I’m gearing up for reading Atonement. I’ve written here before that after two attempts, I haven’t made it. But after a recent review of The Cement Garden on Savage Reads, I thought, this will be another opportunity to reaffirm my pleasure with McEwen and ready myself for Atonement.

Boy, did it. From an academic standpoint, I enjoy reading first novels. I can approach them with concession while still looking for the bread-crumbs of what is to come in future writing. In The Cement Garden (1978), McEwen demonstrates his remarkable ability to verbalize the inner thoughts that all of us have, but have never (dared to) put into words. His writing is candy for the brain.

The Cement Garden is about four siblings – Julie, Jack, Sue and Tom – who are left to fend for themselves after the death of both parents. Think if it as Lord of the Flies meets Perfume with a little Catcher in the Rye and Flowers in the Attic mixed in. It’s so full of symbolism, it is an English major’s dream when it comes to things to talk about. For starters, there’s the incestuous tension between Julie and Jack, Julie and Sue begin dressing Tom as a girl, and Jack quits bathing for a time.

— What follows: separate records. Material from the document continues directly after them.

| compound | symmetry | system | theory | activation barrier for hopping [eV] |
|---|---|---|---|---|
| Sr3ZnO4 (strontium zinc oxide) | Cmmm, orthorhombic | migration of the zinc vacancy, ion charge: 3, path: the easiest | ML-r²SCAN on a learned potential's paths | 1.4 |
| AlSi (aluminum silicide) | I4/mmm, tetragonal | migration of the silicon vacancy, path: the easiest | ML-r²SCAN on a learned potential's paths | 0.5 |
| LiAcOS | P4/nmm | Li migration by the vacancy mechanism, charge: 3, path: the easiest | ML-HSE06 on a learned potential's paths | 0.7 |
| BaLa3LuZr4O15 | C2/c | La migration by the vacancy mechanism, charge: 2, path: the easiest | ML-r²SCAN on a learned potential's paths | 3.1 |
| Cd2CuO3 (cadmium copper oxide) | Immm, orthorhombic | migration of the cadmium vacancy, ion charge: 2, path: the easiest | ML-HSE06 on a learned potential's paths | 0.9 |
| Ba8GaRh7F40 (barium gallium rhodium fluoride) | P-1, triclinic | diffusion of interstitial fluorine, ion charge: -1, path: the easiest | ML-r²SCAN on a learned potential's paths | 0.6 |
| Zr-Ni-Rh compound Zr3Ni8Rh | R3m, rhombohedral | migration of the nickel vacancy, path: the easiest | ML-r²SCAN on a learned potential's paths | 1.2 |
| Sr2NiMoO6 (strontium nickel molybdenum oxide) | Fm-3m, cubic | migration of the strontium vacancy, ion charge: 2, path: the easiest | ML-r²SCAN+U on a learned potential's paths | 3.5 |
| BaHg2O2 (barium mercury oxide) | I4_1/amd, tetragonal | migration of the mercury vacancy, ion charge: 1, path: the easiest | ML-r²SCAN on a learned potential's paths | 0.6 |
| PbGa3Te4 | Pm-3m | Ga migration by the vacancy mechanism, charge: 2, path: the easiest | ML-HSE06 on a learned potential's paths | 0.9 |
| GeS2Sc3 | P-3m1, trigonal | migration of the sulfur vacancy, path: the easiest | ML-r²SCAN on a learned potential's paths | 2.8 |
| C2GaN | P6_3/mmc, hexagonal | migration of the nitrogen vacancy, path: the easiest | ML-r²SCAN on a learned potential's paths | 2.1 |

Neural-network predictions for materials that may not exist (not first-principles results):

a-Al₀.₇₂Ta₀.₂₅Hf₀.₀₃Ox by ML-r2SCAN with HSE06's shift (remark: a learned potential made the glass; this method failed a lab check) -> predicted Tauc-plot optical bandgap 5.03 eV
a-SiTiScOx (Si:Ti:Sc = 90:5:5) by ML-r2SCAN with HSE06's shift (remark: a learned potential made the glass; this method failed a lab check) -> predicted Tauc-plot optical bandgap 5.26 eV
amorphous germanium boron oxynitride (Ge₀.₆₄B₀.₃₆O₀.₆₉₃N₀.₇₅₁) by ML-r2SCAN with HSE06's shift (remark: a learned potential made the glass; this method failed a lab check) -> predicted Tauc-plot optical bandgap 3.64 eV
a-Sb–P–Te (24 at.% Sb, 8 at.% P and 68 at.% Te) by ML-r2SCAN with HSE06's shift (remark: a learned potential made the glass; this method failed a lab check) -> predicted Tauc-plot optical bandgap 0.55 eV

fcc Th (100)/tetragonal Mo5Si3 (110) interface by ML-r2SCAN+rVV10 (remark: this method failed a lab check) -> work of separation 3.50 J m-2
monoclinic Al2O3 (100)/rhombohedral AgScO2 (01-12) interface by ML-r2SCAN+rVV10 (remark: this method failed a lab check) -> work of separation 1.00 J m-2
α2-Ti3Al (20-21)/cubic LuMg (100) interface by ML-r2SCAN+rVV10 (remark: this method failed a lab check) -> work of separation 2.74 J m-2
hexagonal WN (0001)/cubic ZnS (110) interface by ML-r2SCAN+rVV10 (remark: this method failed a lab check) -> work of separation 2.52 J m-2
tetragonal ZrO2 (100)/rhombohedral Ge4As2Te7 (0001) interface by ML-r2SCAN+rVV10 (remark: this method failed a lab check) -> work of separation 0.46 J m-2
hexagonal AuSn (10-11)/rhombohedral La2GeI2 (0001) interface by ML-r2SCAN+rVV10 (remark: this method failed a lab check) -> work of separation 0.38 J m-2
hexagonal Hf (10-11)/orthorhombic CaAg (001) interface by ML-r2SCAN+rVV10 (remark: this method failed a lab check) -> work of separation 2.31 J m-2
cubic RbF (100)/orthorhombic ScAlN2 (010) [wurtzite (10-10)] interface, fit 2 by ML-r2SCAN+rVV10 (remark: this method failed a lab check) -> work of separation 0.92 J m-2
hexagonal Be (0001)/cubic Rb2Se (111) interface by ML-r2SCAN+rVV10 (remark: this method failed a lab check) -> work of separation 0.36 J m-2
tetragonal InGaAs2 (112) [zincblende (110)]/hexagonal WC (10-10) interface, fit 4 by ML-r2SCAN+rVV10 (remark: this method failed a lab check) -> work of separation 1.73 J m-2
P-3m1 PtSe2(0001) on Pnma PtSi(011) by ML-r2SCAN+rVV10 (remark: this method failed a lab check) -> work of separation 0.83 J m-2
rutile RuO2 (100)/hcp Lu (0001) interface by ML-r2SCAN+rVV10 (remark: this method failed a lab check) -> work of separation 6.63 J m-2
Pm-3m PdCu3(100) on P213 ZrOS(100) by ML-r2SCAN+rVV10 (remark: this method failed a lab check) -> work of separation 1.92 J m-2
C2/c Ta2O5(100) on I41/amd Mo2N(100) by ML-r2SCAN+rVV10 (remark: this method failed a lab check) -> work of separation 2.46 J m-2
trigonal SiTe2 (01-11)/cubic ErNiSb (110) interface by ML-r2SCAN+rVV10 (remark: this method failed a lab check) -> work of separation 1.48 J m-2
PbFCl-type BaHBr (001)/tetragonal HgCdTe2 (100) [zincblende (110)] interface by ML-r2SCAN+rVV10 (remark: this method failed a lab check) -> work of separation 0.21 J m-2
cubic NaBr (100)/tetragonal SnO2 (101) interface, fit 3 by ML-r2SCAN+rVV10 (remark: this method failed a lab check) -> work of separation 0.62 J m-2
Pnma PrScO3(100) on P63/mmc WSe2(0001) by ML-r2SCAN+rVV10 (remark: this method failed a lab check) -> work of separation 0.40 J m-2
F-43m BeS(110) on Pnnm FeP2(010) by ML-r2SCAN+rVV10 (remark: this method failed a lab check) -> work of separation 0.49 J m-2
rhombohedral NaHoS2 (10-14)/cubic CaO (100) interface, fit 2 by ML-r2SCAN+rVV10 (remark: this method failed a lab check) -> work of separation 0.65 J m-2
tetragonal TiAl (110)/zinc-blende ZnTe (100) interface, fit 2 by ML-r2SCAN+rVV10 (remark: this method failed a lab check) -> work of separation 1.44 J m-2
CsCl-type LiTl (111)/fcc Cu (111) interface, fit 3 by ML-r2SCAN+rVV10 (remark: this method failed a lab check) -> work of separation 1.91 J m-2
fcc Th (100)/trigonal Se (10-10) interface, fit 2 by ML-r2SCAN+rVV10 (remark: this method failed a lab check) -> work of separation 4.12 J m-2
orthorhombic CaZrO3 (010)/zinc-blende BeTe (110) interface by ML-r2SCAN+rVV10 (remark: this method failed a lab check) -> work of separation 1.02 J m-2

silver mercury aluminum selenide AgHg2AlSe4 in I-4, point defect N_Se
functional: ML-r²SCAN+rVV10 with HSE06 band edges
remark: further charges may be stable
acceptor ionization energy (-/0): 0.05 eV

TiTe2(0001)/BaS(100) junction
functional: ML-r²SCAN+rVV10
remark: this method failed a lab check
interface separation energy: 0.36 J/m2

A fitted model's guesses (not first-principles results).

We ran ML-r2SCAN+rVV10 on Ac2InTe [Cmcm] and found that its elastic constant (C66) is 19.1 GPa.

# Values estimated by a neural network for possibly hypothetical materials

1. Ir3Mn2O8 (P63mc, hexagonal): ML-r2SCAN+U and HSE06 optical permittivity ε_opt 6.45
2. AgGe2Cl5 (C2/m, monoclinic): ML-DFT-r2SCAN r2SCAN electronic dielectric constant 4.30
3. BeMg2S3 (Imm2, orthorhombic): ML-DFT-HSE06 optical permittivity ε_opt 4.09
4. Na6Cd3SiSn2Te12 (Pc, monoclinic): ML-HSEsol optical permittivity ε_opt 5.93
5. Na2ZrSe3 (C2/m): ML-r2SCAN and r2SCAN+rVV10 optical permittivity ε_opt 6.54
6. NaNdPdO3 (C2/m): ML-DFT-r2SCAN optical permittivity ε_opt 5.33
7. Cs2K2TiMoF14 (C2/c): ML-DFT-HSE06 optical permittivity ε_opt 2.16
8. TiPb2O6 (Pbcn, orthorhombic): ML-DFT-r2SCAN optical permittivity ε_opt 6.70
9. W4GaIn7O24 (P2/m, monoclinic): ML-DFT-r2SCAN r2SCAN electronic dielectric constant 5.00
10. BaCuS2O6 (C2/c, monoclinic): ML-r2SCAN and HSE06 optical permittivity ε_opt 2.89
11. BiY3Li4S8 (R-3m, rhombohedral): ML-DFT-r2SCAN r2SCAN electronic dielectric constant 6.01
12. Cu4CeSr7F32 (P-1, triclinic): ML-DFT-HSE06 optical permittivity ε_opt 3.16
* Y in Pt at 450 K: ML-DFT-r2SCAN free energy of segregation to grain boundaries -0.76 eV
* Pt with S in solid solution (400 K): ML-DFT-r2SCAN free energy of segregation to grain boundaries -1.29 eV
* Cu with Sb in solid solution (800 K): ML-DFT-r2SCAN free energy of segregation to grain boundaries -0.71 eV
* Pt with N in solid solution (450 K): ML-DFT-r2SCAN free energy of segregation to grain boundaries -0.43 eV
* Ag with Sr in solid solution (600 K): ML-DFT-r2SCAN free energy of segregation to grain boundaries -0.90 eV
* Cu with Ga in solid solution (900 K): ML-DFT-r2SCAN free energy of segregation to grain boundaries -0.22 eV
* Cl in hcp Co at 650 K: ML-DFT-r2SCAN free energy of segregation to grain boundaries -1.11 eV
* Tc in Ag at 850 K: ML-DFT-r2SCAN free energy of segregation to grain boundaries -0.03 eV
* Sr in Ti at 900 K: ML-DFT-r2SCAN free energy of segregation to grain boundaries -0.46 eV
* Al with F in solid solution (450 K): ML-DFT-r2SCAN free energy of segregation to grain boundaries -0.78 eV
* Tc in Al at 400 K: ML-DFT-r2SCAN free energy of segregation to grain boundaries -0.29 eV
* Cu with Mg in solid solution (900 K): ML-DFT-r2SCAN free energy of segregation to grain boundaries -0.44 eV
* Mo with In in solid solution (900 K): ML-DFT-r2SCAN free energy of segregation to grain boundaries -0.89 eV
* Ta with Mn in solid solution (800 K): ML-DFT-r2SCAN free energy of segregation to grain boundaries -0.69 eV
* Co with H in solid solution (500 K): ML-DFT-r2SCAN free energy of segregation to grain boundaries -0.23 eV
* Al with Na in solid solution (850 K): ML-DFT-r2SCAN free energy of segregation to grain boundaries -0.76 eV
* Al with I in solid solution (500 K): ML-DFT-r2SCAN free energy of segregation to grain boundaries -1.80 eV
* Cr in Ti at 850 K: ML-DFT-r2SCAN free energy of segregation to grain boundaries -0.19 eV
* Co with Bi in solid solution (500 K): ML-DFT-r2SCAN free energy of segregation to grain boundaries -1.07 eV
* Cu with Fe in solid solution (700 K): ML-DFT-r2SCAN free energy of segregation to grain boundaries -0.14 eV
* Cu with Sb in solid solution (650 K): ML-DFT-r2SCAN free energy of segregation to grain boundaries -0.72 eV
* Ru with Cr in solid solution (650 K): ML-DFT-r2SCAN free energy of segregation to grain boundaries -0.18 eV
* Pt with O in solid solution (450 K): ML-DFT-r2SCAN free energy of segregation to grain boundaries -0.57 eV
* Mo with Te in solid solution (450 K): ML-DFT-r2SCAN free energy of segregation to grain boundaries -1.39 eV
* W with Ge in solid solution (800 K): ML-DFT-r2SCAN free energy of segregation to grain boundaries -1.49 eV
* Pt with Re in solid solution (550 K): ML-DFT-r2SCAN free energy of segregation to grain boundaries -0.01 eV
* Cu with Ti in solid solution (500 K): ML-DFT-r2SCAN free energy of segregation to grain boundaries -0.45 eV
* Sb in Ni at 900 K: ML-DFT-r2SCAN free energy of segregation to grain boundaries -0.72 eV
* Ni with Cd in solid solution (600 K): ML-DFT-r2SCAN free energy of segregation to grain boundaries -0.73 eV
* Al with Rh in solid solution (750 K): ML-DFT-r2SCAN free energy of segregation to grain boundaries -0.51 eV
* Ag with Sr in solid solution (700 K): ML-DFT-r2SCAN free energy of segregation to grain boundaries -0.87 eV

Inside of these narrative lines are portraits of teenagers on the brink of adulthood trying to figure out what its like to be grown up. You’re given just enough of a glimpse with the father to understand the rigid, rule-based dictatorship that was their life with adults in it. The mother, on the other hand, is absentee. After the death of their father, she spirals into depression, eventually unable to get out of bed. She begins to hint to the children that she may have to go away for a time, which serves to prepare Jack and Julie for thinking about what might happen to the four of them without their parents. When the mother dies, they construct a plan that will allow them to live in adult-free bliss.

Many books are known for their first lines – this one should be recognized for its last. The Cement Garden is a short 160 pages, so it won’t take you long to get there.